# AutoPilot Deployment

All dashboards and APIs are deployed to a dedicated EKS instance in a completely separate AWS account. This is done to ensure that the production environment is completely isolated from the rest of the infrastructure. This guide will walk you through the steps needed to create a new EKS cluster and a new RDS cluster so that it is ready for the AutoPilot application to be deployed to it.

Assumptions

Brand new AWS account has been created
SSO has been setup for this account with proper users, groups, & permission sets
You are currently signed in to the account using SSO via cli
AWS access is configured through SSO profile named production-autopilot-sso
You have access to vault.jetrails.com via cli
You have kubectl and kubectx installed

# Deploy CloudFormation Stacks

First we have to launch some stacks using the jetrails/aws-cloudformation-templates repo. You can find the latest versions of these compiled templates by looking at our CI system. Look for builds on the master branch since those are built and promoted to production. In the examples below I assume you compile them locally and are in the aws-cloudformation-templates repo directory.
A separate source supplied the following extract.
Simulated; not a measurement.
{"formula": "SrIn2S4", "space_group": "Fddd", "property": "orbital make-up of the electronic states", "method": {"name": "r²SCAN+rVV10, with Löwdin's projections of the states", "program": "our DFT code", "known_error": "In our tests on 61 crystals, our DFT code and VASP agreed within 0.05 eV on a centre and 1 point on a share nine times in ten, but another choice of orbitals often changes a share by 10 to 60% of itself, and typically moves a centre by 0.1 eV, or by 0.3 for an early metal's d and 0.7 for a metal's p."}, "notes": ["Our DFT code projects the states on free atoms' orbitals, made orthogonal by Löwdin's method, and our own script averages over energy, so counts and shares are approximate.", "A shell's centre is the mean energy of the middle 80% of its filled states, over all its element's atoms, and its marks are the means around their 10% and 90% points. Its count includes its share of the bonds, so a formally empty shell has one too.", "Energies are from the valence-band top, and states are counted down to −17 eV. A shell may have gaps between its marks, so its centre is a mean and needn't be a level. Weight in a distant band can pull a mark far out, and the centre too.", "The shares of the highest filled and the lowest empty state are means over any states that are degenerate with them. Those within 0.3 eV can differ, since a flatter band nearby can outweigh that state.", "The rest of the states lies in shells that aren't named, such as most elements' outer s, or in no orbital, as between the atoms. At the lowest empty state it is so large that the named shells are a poor description. Most metals' empty p shells aren't projected on, so their neighbours' counts and shares take in part of that weight.", "The empty d shell of Sr is projected on for the shares, and not for the counts.", "The d shell of Sr is wide enough to take in part of the neighbours' states, so its weight in the filled states can be too high.", "These states are calculated without spin–orbit coupling, which would split In 5p.", "The remaining notes are on the crystal's structure and ground state.", "The gap in r²SCAN+rVV10 is typically 20 to 30% too narrow, by our tests."], "structure": {"origin_choice": 2, "cell": {"a": 13.066, "b": 20.901, "c": 21.098}, "sites": [["Sr", "8a", 0.125, 0.125, 0.125], ["Sr", "8b", 0.125, 0.125, 0.625], ["Sr", "16f", 0.125, 0.3717, 0.125], ["In", "32h", 0.0911, 0, 0.9464], ["In", "32h", 0.1242, 0.2507, 0.488], ["S", "32h", -0.0011, 0.0895, 0.9997], ["S", "32h", 0.006, 0.0016, 0.1565], ["S", "32h", 0.0014, 0.0888, 0.5], ["S", "32h", 0.0182, -0.0014, 0.6628]], "relaxed_in": "r²SCAN+rVV10", "starting_structure": "a measured one from the Crystallography Open Database"}, "values": {"filled_shells": {"In 5s": {"electrons_per_atom": 0.9, "centre_eV": -5.76, "lower_mark_eV": -12.2, "upper_mark_eV": -3.2}, "In 5p": {"electrons_per_atom": 1.5, "centre_eV": null, "lower_mark_eV": null, "upper_mark_eV": -1.2}, "S 3p": {"electrons_per_atom": 4.9, "centre_eV": -1.65, "lower_mark_eV": -4.1, "upper_mark_eV": -0.4}}, "shares_within_0.3_eV_of_the_valence_band_top_percent": {"S 3p": 94, "Sr 4d": 2, "In 5p": 1, "the rest": 3}, "shares_within_0.3_eV_of_the_conduction_band_bottom_percent": {"In 5s": 34, "S 3p": 27, "In 5p": 3, "Sr 4d": 1, "the rest": 35}, "shares_of_the_highest_filled_state_percent": {"S 3p": 96, "In 5p": 1, "Sr 4d": 1, "the rest": 2}, "shares_of_the_lowest_empty_state_percent": {"In 5s": 33, "S 3p": 23, "In 5p": 2, "the rest": 43}}, "ground_state": {"method": "r²SCAN+rVV10", "program": "our DFT code", "energy_above_hull_meV_per_atom": 0, "magnetic_order": "none"}, "notes_on_the_results": {"notes": ["Part of In 5p lies far down, among the s bands, which pull its lower mark down to −12.1 eV, and can pull its centre too, which comes out at −5.35 eV, so neither is given as a value."]}, "run_times": {"this_property": ["Our DFT code, r²SCAN+rVV10 single point with density of states, 2 runs (56 atoms, 3×3×3 k-mesh, 6×6×6 k-mesh for the density of states): 4.5 to 7.7 min each on 16 vCPUs (AMD EPYC).", "Of these, the runs added for the analysis of the shells (methods run: r²SCAN+rVV10) used 73 vCPU-minutes.", "Of these, the runs added for the analysis of the band edges (methods run: r²SCAN+rVV10) used 2.0 vCPU-hours.", "A calculation may also rest on runs that weren't added for it."]}}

This stack exports the prefix list that our cluster will use to whitelist Cloudflare. Please note that if the account does not have an S3 bucket, then one can easily be created by AWS by uploading any template manually though the CloudFormation GUI:

aws cloudformation create-stack \
  --profile autopilot \
  --template-body file://./dist/prefix-lists-$USER.yml \
  --capabilities CAPABILITY_NAMED_IAM \
  --stack-name cloudflare-prefix-lists

This stack deploys resources for AWS Backup. We simply tag resources a certain way and it will back it up for us.

aws cloudformation create-stack \
  --profile autopilot \
  --template-body file://./dist/backup-$USER.yml \
  --capabilities CAPABILITY_NAMED_IAM \
  --stack-name backup

Now we can spin up a stack using the CloudFormation template that is found in ./stacks/k8s-cluster.yaml. This template contains everything that is needed to spin up an EKS cluster with encrypted secrets. Make sure that you check the default perameters since they contain some ips that we use to whitelist access to the control plane.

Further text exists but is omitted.